§ Problem to work on
According to the forum excerpt on the HardwarePWM interface, which library is given as already being built with a class definition that serves as an interface only?

§ Document extract
-------------------------
One other question is whether we might want to adjust these options whilst PWM is running?

passing an architecture-specific options structure is a lean way to keep the current interface intact.
If I was to further extend the interface though, let's say fade-functions (thinking about pulling the per-channel fades from the RGBWWLed code into the HardwarePWM driver for esp8266, too) - wouldn't it be more flexible to make the current class definition an interface only and have the HardwarePWM inherit from it? AdafruitGFX is built like this, providing a pretty consistent API across all hardware implementations.
This way, the child classes could also implement new member functions to better expose hardware capabilities and where there are similar capabilities, they would still be abstracted in a common API.

so what I'm thinking is:
Core/IHardwarePWM.h:

class IHardwarePWM
{
  //common interface definition for all platforms - essentially the current ESP8266 function set
}

Arch//Components/driver/include/driver/pwm.h

struct PWM_Options{
    bool usePhaseShift = false; // Use ledc's hpoint phase shift feature to stagger the rising edge of the PWM signals evenly across the period. This is useful for driving multiple LEDs connected to the same power rail to reduce the peak current draw and help with electromagnetic interference.
-------------------------
§ Record set
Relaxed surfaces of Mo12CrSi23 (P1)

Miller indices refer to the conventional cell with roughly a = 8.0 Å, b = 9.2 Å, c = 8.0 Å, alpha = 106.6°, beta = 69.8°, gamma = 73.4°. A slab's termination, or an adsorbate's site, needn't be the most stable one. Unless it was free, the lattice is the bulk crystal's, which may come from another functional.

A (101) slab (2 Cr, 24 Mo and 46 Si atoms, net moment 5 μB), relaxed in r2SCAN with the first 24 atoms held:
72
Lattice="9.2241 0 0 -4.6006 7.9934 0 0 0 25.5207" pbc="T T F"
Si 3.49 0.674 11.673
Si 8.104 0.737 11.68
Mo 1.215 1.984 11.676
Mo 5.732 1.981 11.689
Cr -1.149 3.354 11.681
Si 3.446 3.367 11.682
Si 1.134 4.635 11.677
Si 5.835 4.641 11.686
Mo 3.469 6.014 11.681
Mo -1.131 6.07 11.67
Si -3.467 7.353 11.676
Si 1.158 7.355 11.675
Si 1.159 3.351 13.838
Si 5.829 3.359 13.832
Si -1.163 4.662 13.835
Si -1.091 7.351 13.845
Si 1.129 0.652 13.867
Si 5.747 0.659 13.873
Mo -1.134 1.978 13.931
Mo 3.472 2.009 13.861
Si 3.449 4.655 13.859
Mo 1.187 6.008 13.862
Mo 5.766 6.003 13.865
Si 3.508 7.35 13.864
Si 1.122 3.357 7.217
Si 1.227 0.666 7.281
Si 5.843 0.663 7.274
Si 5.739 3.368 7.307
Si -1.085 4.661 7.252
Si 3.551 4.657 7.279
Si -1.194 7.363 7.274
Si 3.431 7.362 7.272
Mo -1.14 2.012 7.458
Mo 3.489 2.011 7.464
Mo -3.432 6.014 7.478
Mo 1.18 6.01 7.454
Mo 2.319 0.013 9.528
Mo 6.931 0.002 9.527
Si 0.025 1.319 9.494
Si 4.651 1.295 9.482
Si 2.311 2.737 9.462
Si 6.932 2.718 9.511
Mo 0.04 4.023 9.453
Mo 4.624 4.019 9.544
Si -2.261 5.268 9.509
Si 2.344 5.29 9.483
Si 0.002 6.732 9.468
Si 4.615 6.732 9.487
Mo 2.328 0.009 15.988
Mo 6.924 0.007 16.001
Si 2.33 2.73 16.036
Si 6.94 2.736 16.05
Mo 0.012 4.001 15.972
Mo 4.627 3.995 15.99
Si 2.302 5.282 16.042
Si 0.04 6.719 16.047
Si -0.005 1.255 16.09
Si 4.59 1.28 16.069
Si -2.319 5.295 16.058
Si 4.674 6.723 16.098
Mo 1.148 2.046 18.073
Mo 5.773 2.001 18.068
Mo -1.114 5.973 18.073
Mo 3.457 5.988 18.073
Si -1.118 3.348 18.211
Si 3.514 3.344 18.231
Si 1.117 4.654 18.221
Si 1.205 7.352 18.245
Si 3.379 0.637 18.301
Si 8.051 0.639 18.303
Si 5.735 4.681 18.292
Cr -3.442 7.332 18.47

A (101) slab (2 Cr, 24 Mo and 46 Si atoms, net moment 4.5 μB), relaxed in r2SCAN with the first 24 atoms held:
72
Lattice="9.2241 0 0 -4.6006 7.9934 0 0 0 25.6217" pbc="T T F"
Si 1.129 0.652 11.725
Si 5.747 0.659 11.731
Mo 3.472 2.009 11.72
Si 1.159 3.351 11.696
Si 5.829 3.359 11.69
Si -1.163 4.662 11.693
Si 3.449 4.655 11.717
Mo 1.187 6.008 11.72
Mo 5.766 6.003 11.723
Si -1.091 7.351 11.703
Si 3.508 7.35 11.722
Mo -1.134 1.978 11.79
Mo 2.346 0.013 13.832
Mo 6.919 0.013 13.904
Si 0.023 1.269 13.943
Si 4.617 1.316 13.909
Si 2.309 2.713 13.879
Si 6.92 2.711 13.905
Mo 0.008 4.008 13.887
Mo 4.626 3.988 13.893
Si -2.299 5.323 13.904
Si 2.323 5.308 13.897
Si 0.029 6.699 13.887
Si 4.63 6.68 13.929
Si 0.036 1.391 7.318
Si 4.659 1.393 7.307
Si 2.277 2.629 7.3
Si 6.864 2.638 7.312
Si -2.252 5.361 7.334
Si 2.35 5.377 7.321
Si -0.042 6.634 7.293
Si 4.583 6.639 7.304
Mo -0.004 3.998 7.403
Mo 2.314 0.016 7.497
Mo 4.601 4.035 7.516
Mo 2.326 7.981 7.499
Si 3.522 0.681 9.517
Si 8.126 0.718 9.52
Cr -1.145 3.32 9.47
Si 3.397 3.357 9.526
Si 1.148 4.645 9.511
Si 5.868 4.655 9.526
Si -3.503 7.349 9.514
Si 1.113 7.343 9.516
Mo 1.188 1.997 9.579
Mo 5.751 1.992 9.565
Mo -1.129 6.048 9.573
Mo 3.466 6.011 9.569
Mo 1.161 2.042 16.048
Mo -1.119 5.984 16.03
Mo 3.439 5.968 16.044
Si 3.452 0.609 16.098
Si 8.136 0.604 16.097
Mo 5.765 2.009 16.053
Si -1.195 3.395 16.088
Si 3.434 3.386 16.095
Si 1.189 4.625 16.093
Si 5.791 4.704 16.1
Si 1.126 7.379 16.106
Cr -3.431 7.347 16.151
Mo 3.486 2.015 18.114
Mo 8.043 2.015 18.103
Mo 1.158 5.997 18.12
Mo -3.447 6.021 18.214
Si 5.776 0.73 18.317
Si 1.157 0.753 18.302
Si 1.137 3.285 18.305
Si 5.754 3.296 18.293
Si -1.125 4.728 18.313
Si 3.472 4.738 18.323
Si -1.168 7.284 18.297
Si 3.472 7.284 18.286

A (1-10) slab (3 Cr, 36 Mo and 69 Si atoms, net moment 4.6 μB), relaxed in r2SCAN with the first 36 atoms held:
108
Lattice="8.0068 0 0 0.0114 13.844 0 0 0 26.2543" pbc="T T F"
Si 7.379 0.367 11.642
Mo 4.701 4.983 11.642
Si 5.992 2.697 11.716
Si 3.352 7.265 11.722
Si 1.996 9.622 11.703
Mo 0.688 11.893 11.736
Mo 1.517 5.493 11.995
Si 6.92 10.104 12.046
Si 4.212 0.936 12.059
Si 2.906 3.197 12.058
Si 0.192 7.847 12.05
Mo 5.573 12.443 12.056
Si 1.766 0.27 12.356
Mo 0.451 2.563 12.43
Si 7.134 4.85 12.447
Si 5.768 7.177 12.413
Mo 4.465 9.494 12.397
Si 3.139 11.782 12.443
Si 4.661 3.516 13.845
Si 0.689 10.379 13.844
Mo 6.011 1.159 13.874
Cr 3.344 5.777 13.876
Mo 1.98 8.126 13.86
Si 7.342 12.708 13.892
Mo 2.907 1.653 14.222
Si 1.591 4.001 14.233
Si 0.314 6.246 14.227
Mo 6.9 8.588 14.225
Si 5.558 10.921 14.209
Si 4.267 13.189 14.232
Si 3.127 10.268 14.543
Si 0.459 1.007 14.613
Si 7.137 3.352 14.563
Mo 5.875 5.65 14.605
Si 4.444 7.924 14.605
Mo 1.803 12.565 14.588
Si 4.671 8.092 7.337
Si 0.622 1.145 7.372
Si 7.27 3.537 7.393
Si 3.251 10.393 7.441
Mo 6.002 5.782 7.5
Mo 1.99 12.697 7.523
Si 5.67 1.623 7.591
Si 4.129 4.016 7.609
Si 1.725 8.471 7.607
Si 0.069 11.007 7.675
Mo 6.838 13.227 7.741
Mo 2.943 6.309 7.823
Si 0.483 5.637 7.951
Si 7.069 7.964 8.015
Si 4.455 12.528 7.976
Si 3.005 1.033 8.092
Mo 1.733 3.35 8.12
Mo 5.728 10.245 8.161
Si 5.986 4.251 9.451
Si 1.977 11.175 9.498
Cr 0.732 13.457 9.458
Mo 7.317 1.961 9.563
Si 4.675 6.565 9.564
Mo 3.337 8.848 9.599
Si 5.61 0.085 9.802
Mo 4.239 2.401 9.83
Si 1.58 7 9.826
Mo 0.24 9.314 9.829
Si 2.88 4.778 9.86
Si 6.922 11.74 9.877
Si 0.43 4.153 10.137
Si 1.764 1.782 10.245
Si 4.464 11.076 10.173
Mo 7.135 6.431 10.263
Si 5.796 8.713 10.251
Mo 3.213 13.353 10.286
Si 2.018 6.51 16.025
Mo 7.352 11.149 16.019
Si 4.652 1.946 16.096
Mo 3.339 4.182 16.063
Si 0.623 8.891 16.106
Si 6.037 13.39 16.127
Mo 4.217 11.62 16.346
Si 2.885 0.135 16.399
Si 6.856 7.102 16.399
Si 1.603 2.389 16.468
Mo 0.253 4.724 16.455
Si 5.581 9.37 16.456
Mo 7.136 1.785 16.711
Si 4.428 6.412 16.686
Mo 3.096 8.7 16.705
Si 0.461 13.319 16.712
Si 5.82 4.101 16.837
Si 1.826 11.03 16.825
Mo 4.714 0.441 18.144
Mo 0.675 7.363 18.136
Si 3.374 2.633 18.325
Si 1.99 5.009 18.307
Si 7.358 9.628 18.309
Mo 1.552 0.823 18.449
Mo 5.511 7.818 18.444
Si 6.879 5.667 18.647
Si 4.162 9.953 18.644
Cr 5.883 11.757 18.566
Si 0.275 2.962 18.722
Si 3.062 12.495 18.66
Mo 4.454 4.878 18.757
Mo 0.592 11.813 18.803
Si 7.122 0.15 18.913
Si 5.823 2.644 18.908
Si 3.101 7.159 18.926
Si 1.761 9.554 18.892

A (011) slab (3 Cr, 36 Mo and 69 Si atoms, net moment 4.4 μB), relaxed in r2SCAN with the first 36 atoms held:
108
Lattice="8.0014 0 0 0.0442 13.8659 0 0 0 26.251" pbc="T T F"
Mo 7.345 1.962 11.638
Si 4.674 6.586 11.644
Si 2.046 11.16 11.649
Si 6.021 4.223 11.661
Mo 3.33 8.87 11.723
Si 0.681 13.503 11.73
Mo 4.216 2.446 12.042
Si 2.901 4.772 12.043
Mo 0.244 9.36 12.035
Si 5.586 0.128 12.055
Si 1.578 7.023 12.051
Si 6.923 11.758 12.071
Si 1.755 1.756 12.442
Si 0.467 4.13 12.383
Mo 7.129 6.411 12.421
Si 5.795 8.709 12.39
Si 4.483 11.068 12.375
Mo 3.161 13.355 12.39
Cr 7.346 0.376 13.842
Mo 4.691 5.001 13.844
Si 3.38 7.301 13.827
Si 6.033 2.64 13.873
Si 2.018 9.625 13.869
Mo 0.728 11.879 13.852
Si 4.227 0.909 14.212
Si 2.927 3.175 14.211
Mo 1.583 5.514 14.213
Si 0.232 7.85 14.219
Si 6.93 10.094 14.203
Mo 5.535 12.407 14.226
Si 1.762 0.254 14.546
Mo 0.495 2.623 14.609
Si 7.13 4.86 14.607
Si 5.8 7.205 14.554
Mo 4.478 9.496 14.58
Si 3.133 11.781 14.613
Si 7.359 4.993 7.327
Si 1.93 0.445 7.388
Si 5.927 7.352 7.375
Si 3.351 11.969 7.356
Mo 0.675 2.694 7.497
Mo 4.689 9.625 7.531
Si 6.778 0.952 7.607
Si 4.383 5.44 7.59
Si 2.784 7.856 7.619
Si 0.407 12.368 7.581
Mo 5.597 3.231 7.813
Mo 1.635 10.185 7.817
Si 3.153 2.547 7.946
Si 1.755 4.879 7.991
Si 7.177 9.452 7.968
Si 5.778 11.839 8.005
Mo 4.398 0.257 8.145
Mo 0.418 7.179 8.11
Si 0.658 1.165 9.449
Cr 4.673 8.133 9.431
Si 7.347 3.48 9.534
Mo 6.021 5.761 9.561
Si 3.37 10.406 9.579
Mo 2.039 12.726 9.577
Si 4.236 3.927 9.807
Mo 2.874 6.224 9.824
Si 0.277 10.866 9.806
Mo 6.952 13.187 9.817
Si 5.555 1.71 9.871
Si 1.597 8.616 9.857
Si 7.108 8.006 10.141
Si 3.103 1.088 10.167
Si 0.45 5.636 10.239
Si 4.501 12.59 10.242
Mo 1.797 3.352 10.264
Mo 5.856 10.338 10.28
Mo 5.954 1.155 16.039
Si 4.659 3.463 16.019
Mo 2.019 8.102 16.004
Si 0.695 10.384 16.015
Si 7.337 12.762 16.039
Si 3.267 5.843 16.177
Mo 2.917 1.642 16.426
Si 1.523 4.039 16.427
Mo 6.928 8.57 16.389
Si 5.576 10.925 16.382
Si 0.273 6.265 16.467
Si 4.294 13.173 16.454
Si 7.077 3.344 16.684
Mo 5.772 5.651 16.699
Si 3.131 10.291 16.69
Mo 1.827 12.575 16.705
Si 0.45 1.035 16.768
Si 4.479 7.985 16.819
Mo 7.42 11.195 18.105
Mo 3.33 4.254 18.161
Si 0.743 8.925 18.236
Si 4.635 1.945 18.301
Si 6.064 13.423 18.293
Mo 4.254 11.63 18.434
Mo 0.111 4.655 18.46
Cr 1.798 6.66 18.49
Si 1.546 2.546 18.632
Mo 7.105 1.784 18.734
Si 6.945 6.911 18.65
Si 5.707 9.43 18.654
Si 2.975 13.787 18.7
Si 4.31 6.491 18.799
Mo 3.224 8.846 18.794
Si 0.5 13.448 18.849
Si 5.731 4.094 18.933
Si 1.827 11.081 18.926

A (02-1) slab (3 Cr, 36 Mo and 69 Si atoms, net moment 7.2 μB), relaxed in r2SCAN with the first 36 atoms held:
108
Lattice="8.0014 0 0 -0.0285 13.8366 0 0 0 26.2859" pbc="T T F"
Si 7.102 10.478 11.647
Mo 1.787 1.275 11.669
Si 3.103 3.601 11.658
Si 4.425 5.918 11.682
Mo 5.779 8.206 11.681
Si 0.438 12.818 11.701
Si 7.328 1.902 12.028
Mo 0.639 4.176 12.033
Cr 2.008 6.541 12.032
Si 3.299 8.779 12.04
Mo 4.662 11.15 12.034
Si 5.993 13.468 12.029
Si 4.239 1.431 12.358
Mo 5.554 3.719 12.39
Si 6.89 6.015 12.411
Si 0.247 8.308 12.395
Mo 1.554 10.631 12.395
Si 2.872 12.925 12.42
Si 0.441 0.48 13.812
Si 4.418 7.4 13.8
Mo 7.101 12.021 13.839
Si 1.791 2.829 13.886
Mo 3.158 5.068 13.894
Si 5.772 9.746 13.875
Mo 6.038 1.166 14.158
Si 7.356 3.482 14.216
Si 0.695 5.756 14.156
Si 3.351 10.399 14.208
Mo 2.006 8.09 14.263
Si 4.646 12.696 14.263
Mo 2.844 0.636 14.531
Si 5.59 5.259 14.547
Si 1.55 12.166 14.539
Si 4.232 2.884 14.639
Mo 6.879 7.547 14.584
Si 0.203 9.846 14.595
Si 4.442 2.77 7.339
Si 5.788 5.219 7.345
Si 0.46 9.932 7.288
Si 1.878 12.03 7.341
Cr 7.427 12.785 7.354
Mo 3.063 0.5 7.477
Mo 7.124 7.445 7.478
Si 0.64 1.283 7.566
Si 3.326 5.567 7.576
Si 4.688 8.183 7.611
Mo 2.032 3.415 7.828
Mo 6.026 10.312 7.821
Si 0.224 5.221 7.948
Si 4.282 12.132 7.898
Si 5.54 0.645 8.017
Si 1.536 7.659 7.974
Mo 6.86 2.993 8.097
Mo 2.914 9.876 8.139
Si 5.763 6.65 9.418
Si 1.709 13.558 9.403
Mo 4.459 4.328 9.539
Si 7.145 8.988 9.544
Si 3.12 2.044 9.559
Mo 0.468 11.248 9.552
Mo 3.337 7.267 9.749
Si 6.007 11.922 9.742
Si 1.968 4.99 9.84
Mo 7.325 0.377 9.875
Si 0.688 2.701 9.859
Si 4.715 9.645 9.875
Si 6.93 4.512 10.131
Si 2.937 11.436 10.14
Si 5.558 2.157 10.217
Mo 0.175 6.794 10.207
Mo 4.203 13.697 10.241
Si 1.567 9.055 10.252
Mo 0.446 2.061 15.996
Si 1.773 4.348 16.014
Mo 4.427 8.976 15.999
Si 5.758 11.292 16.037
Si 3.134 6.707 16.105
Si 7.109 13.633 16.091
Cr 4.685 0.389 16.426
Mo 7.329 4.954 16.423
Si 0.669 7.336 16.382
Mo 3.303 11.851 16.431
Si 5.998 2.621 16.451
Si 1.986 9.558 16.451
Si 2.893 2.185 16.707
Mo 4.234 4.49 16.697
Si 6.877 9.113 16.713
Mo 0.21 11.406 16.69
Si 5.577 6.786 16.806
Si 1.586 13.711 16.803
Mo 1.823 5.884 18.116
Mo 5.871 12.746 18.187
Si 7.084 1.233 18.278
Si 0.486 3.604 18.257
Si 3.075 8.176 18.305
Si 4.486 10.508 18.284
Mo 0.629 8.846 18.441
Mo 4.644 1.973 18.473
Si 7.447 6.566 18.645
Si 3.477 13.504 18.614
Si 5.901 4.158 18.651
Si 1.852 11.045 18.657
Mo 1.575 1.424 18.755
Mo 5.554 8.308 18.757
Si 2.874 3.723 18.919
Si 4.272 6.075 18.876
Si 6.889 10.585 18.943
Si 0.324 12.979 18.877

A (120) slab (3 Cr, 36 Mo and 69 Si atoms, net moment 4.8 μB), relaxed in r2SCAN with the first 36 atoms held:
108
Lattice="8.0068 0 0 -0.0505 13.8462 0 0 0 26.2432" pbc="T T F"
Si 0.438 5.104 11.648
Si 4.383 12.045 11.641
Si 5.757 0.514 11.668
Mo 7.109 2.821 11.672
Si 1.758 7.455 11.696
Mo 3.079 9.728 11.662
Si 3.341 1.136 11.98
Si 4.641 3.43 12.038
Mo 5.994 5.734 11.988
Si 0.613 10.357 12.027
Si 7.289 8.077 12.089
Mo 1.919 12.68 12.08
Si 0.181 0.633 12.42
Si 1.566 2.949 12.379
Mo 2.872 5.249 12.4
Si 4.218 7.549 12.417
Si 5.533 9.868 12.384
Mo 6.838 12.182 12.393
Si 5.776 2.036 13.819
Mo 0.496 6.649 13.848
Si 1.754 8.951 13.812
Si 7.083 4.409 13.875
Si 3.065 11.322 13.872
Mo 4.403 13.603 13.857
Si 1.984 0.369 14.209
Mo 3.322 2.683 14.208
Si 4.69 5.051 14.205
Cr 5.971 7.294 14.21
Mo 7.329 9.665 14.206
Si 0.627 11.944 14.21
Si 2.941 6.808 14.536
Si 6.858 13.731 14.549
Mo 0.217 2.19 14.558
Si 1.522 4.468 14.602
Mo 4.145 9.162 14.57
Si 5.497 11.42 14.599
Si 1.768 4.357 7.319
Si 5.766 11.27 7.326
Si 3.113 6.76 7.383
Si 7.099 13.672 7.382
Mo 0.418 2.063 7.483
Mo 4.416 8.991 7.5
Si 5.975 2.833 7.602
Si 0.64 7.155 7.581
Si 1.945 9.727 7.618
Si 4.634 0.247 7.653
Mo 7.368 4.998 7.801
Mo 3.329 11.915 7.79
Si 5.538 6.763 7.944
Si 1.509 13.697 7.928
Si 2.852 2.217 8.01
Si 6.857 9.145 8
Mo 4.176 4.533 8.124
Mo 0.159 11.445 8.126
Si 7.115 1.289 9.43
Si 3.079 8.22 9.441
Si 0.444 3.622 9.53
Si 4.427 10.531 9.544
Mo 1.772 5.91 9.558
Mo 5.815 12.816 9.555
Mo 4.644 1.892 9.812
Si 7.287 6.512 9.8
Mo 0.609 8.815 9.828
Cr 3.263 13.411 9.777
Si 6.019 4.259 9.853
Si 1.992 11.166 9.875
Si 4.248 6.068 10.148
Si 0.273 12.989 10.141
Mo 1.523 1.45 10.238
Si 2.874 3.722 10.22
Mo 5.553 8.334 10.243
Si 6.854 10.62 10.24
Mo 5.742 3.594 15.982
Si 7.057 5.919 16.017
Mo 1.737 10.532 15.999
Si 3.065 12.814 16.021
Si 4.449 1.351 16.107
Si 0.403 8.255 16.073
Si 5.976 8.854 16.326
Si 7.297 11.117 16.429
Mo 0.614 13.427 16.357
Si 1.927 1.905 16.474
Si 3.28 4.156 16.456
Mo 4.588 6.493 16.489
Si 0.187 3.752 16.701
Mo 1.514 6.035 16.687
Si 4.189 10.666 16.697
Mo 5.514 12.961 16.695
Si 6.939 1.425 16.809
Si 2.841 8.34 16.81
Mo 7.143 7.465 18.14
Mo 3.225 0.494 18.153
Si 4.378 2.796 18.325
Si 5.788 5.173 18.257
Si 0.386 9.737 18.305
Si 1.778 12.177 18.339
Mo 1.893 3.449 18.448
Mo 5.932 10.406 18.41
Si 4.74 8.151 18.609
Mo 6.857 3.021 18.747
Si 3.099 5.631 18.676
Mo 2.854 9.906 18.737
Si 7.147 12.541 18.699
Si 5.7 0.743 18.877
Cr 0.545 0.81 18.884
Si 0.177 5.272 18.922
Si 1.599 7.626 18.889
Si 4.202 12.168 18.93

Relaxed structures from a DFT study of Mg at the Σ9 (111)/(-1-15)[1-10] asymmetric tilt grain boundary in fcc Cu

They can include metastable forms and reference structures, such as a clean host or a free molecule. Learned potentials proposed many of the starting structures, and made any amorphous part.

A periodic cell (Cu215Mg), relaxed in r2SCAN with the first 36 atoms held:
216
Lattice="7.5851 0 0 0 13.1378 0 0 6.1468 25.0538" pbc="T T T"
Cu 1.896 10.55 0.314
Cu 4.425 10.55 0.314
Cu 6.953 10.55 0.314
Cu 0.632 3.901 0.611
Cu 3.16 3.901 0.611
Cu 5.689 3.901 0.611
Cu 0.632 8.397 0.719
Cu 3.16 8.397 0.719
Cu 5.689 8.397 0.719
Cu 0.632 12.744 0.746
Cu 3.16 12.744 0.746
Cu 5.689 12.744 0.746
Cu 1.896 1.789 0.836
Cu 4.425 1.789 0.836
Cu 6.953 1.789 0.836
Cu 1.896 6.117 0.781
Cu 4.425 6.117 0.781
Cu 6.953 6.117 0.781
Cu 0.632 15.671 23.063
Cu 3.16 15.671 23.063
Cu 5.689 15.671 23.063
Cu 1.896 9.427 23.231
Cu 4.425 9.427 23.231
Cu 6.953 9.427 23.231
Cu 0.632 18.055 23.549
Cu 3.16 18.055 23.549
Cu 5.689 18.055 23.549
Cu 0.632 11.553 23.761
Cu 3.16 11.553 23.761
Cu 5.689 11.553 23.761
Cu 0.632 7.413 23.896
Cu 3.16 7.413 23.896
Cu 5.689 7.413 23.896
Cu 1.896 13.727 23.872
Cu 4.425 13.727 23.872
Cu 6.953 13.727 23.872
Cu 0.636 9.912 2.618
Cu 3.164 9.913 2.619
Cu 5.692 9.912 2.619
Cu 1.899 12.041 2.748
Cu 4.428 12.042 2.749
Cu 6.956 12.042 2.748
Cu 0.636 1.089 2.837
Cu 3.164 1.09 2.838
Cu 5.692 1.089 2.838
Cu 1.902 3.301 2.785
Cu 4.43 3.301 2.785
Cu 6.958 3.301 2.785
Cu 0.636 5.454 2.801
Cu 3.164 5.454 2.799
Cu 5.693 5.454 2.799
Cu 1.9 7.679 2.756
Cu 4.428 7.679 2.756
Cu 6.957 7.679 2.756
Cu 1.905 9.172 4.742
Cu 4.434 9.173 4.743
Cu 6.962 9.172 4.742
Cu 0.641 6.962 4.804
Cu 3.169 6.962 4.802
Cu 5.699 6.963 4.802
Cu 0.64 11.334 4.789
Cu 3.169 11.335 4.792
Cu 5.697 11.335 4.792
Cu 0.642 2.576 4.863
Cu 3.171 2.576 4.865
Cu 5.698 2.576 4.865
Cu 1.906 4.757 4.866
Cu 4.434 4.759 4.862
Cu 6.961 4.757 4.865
-------------------------
§ Written response
AdafruitGFX